This "Confidentiality Agreement" (hereinafter referred to as the "Agreement") is entered into between NEC GRUP ÇETİNKAYA İNŞAAT TAAHHÜT TURİZM A.Ş., located at Üçevler Mah. 72. Sokak(220) Koçak İş Merkezi No:2 İç Kapı No:9 Nilüfer Bursa (hereinafter referred to as "NEC GRUP") and ...................., located at .................... (hereinafter referred to as "............."). NEC GRUP and ............. will collectively be referred to as the "Parties" and individually as a "Party."
The Parties may share certain Confidential Information with each other during the course of their communications, which may be necessary. This Agreement is made to define the procedures for exchanging confidential information and to set out the rights and obligations related to the protection of the Confidential Information shared between the Parties during their cooperation. This Agreement does not impose any obligation on the Parties to disclose or provide any document or information to each other.
For the purpose outlined in Article 1, the term "Confidential Information" refers to all the information that belongs to a Party and is considered a commercial secret or property, including but not limited to, design information, technical data, trade secrets, ideas and inventions, projects, drawings, models, software programs, algorithms, software modules, program source codes, technical specifications, product plans and technologies, software user manuals, marketing information, customer lists, forecasts and evaluations, financial reports, contract terms, records, and any other information or materials related to the Party's business. It also includes information related to NEC GRUP’s shareholders, affiliates, clients, consultants, and others to whom NEC GRUP has granted authorization or power of attorney.
Any verbal, visual, or non-written confidential information, or information shared through methods such as projects, drawings, devices, or components will also be considered Confidential Information under this Agreement. If information is disclosed verbally, it will be considered Confidential Information as long as the disclosing Party clearly indicates its confidential nature at the time of disclosure and provides written notice to the receiving Party within 10 (ten) days of disclosure.

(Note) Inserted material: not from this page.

Calculated properties

Calculations on Cr₃WMo₂C₆ (space group P3m1, trigonal) with TM (remark: doubtful: it includes the strain energy of another functional's geometry) yield a ΔHf of -0.09 eV/atom. Calculations on the (110) surface of Ti5Co4Cu (space group P4/mmm) (8.3 Å film) with r²SCAN (remark: doubtful) yield an E_surf of 2.15 J/m2. With MACE-MPA-0 (machine-learned potential), we obtain for MnAgIn₂Se₃S (space group Cm, monoclinic) a ΔHf of -0.43 eV/atom. With r²SCAN, we obtain for the (100) surface of V2AuS4 (space group Imm2) (7.8 Å film) an E_surf of 1.04 J/m2. With GGA-PBEsol, we obtain for NbNi₃ (space group P6₃/mmc, hexagonal) a V/N of 11.9 Å³ per atom. Experimentally, NbNi3 (Pmmn) has a volume of 12.32 Å³/atom (diffraction). With GGA-PBEsol, we obtain for NiCu₂Zn₃ (space group P4/mmm, tetragonal) a density of states N(E) averaged over approximately EF ± 0.2 eV of 0.352 states/eV per atom. With DFT-LDA, we obtain for the Mg₃Ir₂Cu (100) surface (space group Cmmm, orthorhombic) (slab thickness = 6.4 Å) (remark: doubtful: it includes the strain energy of another functional's geometry) an E_surf of 1.97 J/m2. Calculations on the dilithium metasilicate (110) surface (space group Cmc2₁, orthorhombic) (slab thickness = 4.7 Å) with r2SCAN+D3(BJ) yield an ionisation energy of 5.90 eV. With PET-OMat-S (machine-learned potential), we obtain for neutral lithium at an interstitial site (Liᵢ) in In₆As₅Sb (space group P1̄, triclinic) (24-atom cell, chemical potentials of the pure elements) a formation energy of -0.66 eV. With HSE, we obtain for V₇Sn (space group I4/mmm, tetragonal) a density of states N(E) averaged over approximately EF ± 0.4 eV of 0.758 states/eV per atom. Calculations on the CsH₂N (110) surface (space group P2₁/m, monoclinic) (slab thickness = 9.6 Å) with PBEsol+D3(BJ) yield an ionisation energy of 2.87 eV. With GGA-PBEsol, we obtain for the FeTi₂Si₂ (100) surface (space group P4/mbm, tetragonal) (slab thickness = 12.0 Å) a net magnetic moment μ of 0.14 μ_B/atom. Calculations on the YPd₃Au₄ (010) surface (space group Immm, orthorhombic) (slab thickness = 10.3 Å) with GGA-PBEsol yield a density of states N(E) averaged over approximately EF ± 0.2 eV of 0.358 states/eV per atom. With GGA-PBEsol, we obtain for a neutral thallium vacancy (V_Tl) in OsTlCl₆ (space group R3̄m, rhombohedral) (32-atom cell, chemical potentials of the pure elements) a formation energy of 2.44 eV. Calculations on Pb substituting for In (site 2 of 6) in In6NP3As2 (space group Pm) (1 in 12) with HSE yield a theoretical electronic gap between occupied and empty levels of 0.000 eV. With GGA-PBEsol, we obtain for a neutral hafnium vacancy (V_Hf) in ScHf₃N₄ (space group Pm3̄m, cubic) (32-atom cell, chemical potentials of the pure elements) (remark: doubtful) a formation energy of 3.34 eV. Calculations on a neutral Ba-on-La antisite in BaLa2RuO6 (space group R-3) (40-atom cell, from the pure elements) with HSE (remark: doubtful: it includes the strain energy of another functional's geometry) yield a formation energy of 2.28 eV. With r²SCAN, we obtain for the neutral lead self-interstitial (Pbᵢ) in K₂PbCr₂O₈ (space group R3̄m, rhombohedral) (26-atom simulation cell) a net magnetic moment of the simulation cell (spin only) of 2 μB and a highest spin moment of any atom of 0.767 μB. With GGA-PBEsol, we obtain for SrPtAgGa₂ (space group P4/nmm, tetragonal) a density of states N(E) averaged over approximately EF ± 0.2 eV of 0.525 states/eV per atom. Calculations on the Pd₄P (110) surface (space group I4₁/a, tetragonal) (slab thickness = 5.4 Å) with HSE yield a theoretical band gap of 0.00 eV. Calculations on the neutral francium self-interstitial (Frᵢ) in francium astatide (space group Pm3̄m, cubic) (32-atom simulation cell) with GGA-PBEsol (remark: doubtful: the moment doesn't fit the electron count, so bands are partly filled on this k-mesh) yield a net magnetic moment of the simulation cell (spin only) of 0.504 μB and a highest spin moment of any atom of 0.016 μB. With mBEEF, we obtain for tin replacing lanthanum (Sn_La) in Ba₂LaTaO₆ (space group R3̄, rhombohedral) (1 in every 4 substituted) (remark: doubtful) a net magnetic moment of the simulation cell (spin only) of 0.407 μB and a highest spin moment of any atom of 0.170 μB. With optB88-vdW, we obtain for the SrIrBN (100) surface (space group P4/nmm, tetragonal) (slab thickness = 16.9 Å) an E_vac − EF of 3.32 eV. With N12, we obtain for Sc₃Mn₂IrSn₃ (space group Amm2, orthorhombic) a density of states N(E) averaged over approximately EF ± 0.4 eV of 0.805 states/eV per atom, a spin polarisation in the vicinity of the Fermi level of -35.36 % and a highest spin moment of any atom of 2.626 μB.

The receiving Party agrees to comply with the following conditions regarding the protection and use of Confidential Information during the term of this Agreement, and indefinitely after the termination or expiration of the Agreement:
The receiving Party will have no responsibility or obligation regarding any Confidential Information if it meets the following criteria:
Each Party acknowledges that the Confidential Information remains the property of the disclosing Party and does not grant any rights or ownership over the Confidential Information to the receiving Party. Nothing in this Agreement shall be construed as granting the receiving Party any intellectual property rights or licenses to use the Confidential Information, except under separate agreements.
The disclosing Party shall not be held liable for any errors, omissions, direct, indirect, special, incidental, or consequential damages, including loss of profits or other losses, arising from the use of any Confidential Information.
7.1 The Parties agree that if any obligation related to the protection of Confidential Information is violated, the violating Party may be liable for damages to the other Party.
7.2 If Confidential Information is disclosed, stored, or used in an unauthorized or incorrect manner, the appropriate authorities may initiate legal proceedings.
This Agreement shall remain in effect for two (2) years from the date of signing unless extended by mutual written consent. After the expiration, the Agreement will automatically become invalid without further notice. Even if the Agreement is terminated or expires, the confidentiality obligations of the Parties will continue indefinitely.
Any disputes arising from the interpretation or implementation of this Agreement shall be governed by the laws of the Republic of Turkey, and the courts and enforcement offices of Bursa shall have exclusive jurisdiction.
The Parties agree not to seek reimbursement for any expenses incurred in the execution of this Agreement from the other Party.
The provisions of this Agreement constitute the entire understanding between the Parties and replace any prior oral or written agreements regarding its subject matter. Any amendments to this Agreement must be made in writing and signed by both Parties.
If any provision of this Agreement is found to be invalid, illegal, or unenforceable under any law or regulation, the remaining provisions will remain valid and enforceable.
This Agreement does not create any rights or obligations beyond its scope and shall not be interpreted as creating a partnership or any other business relationship.
Any notifications, requests, or other communications required or permitted under this Agreement shall be in writing in Turkish and sent by registered mail or notary, to the addresses specified on the first page of this Agreement. Any change in the addresses shall be notified to the other Party in writing. Notifications sent to these addresses are deemed to have been received by the intended recipient.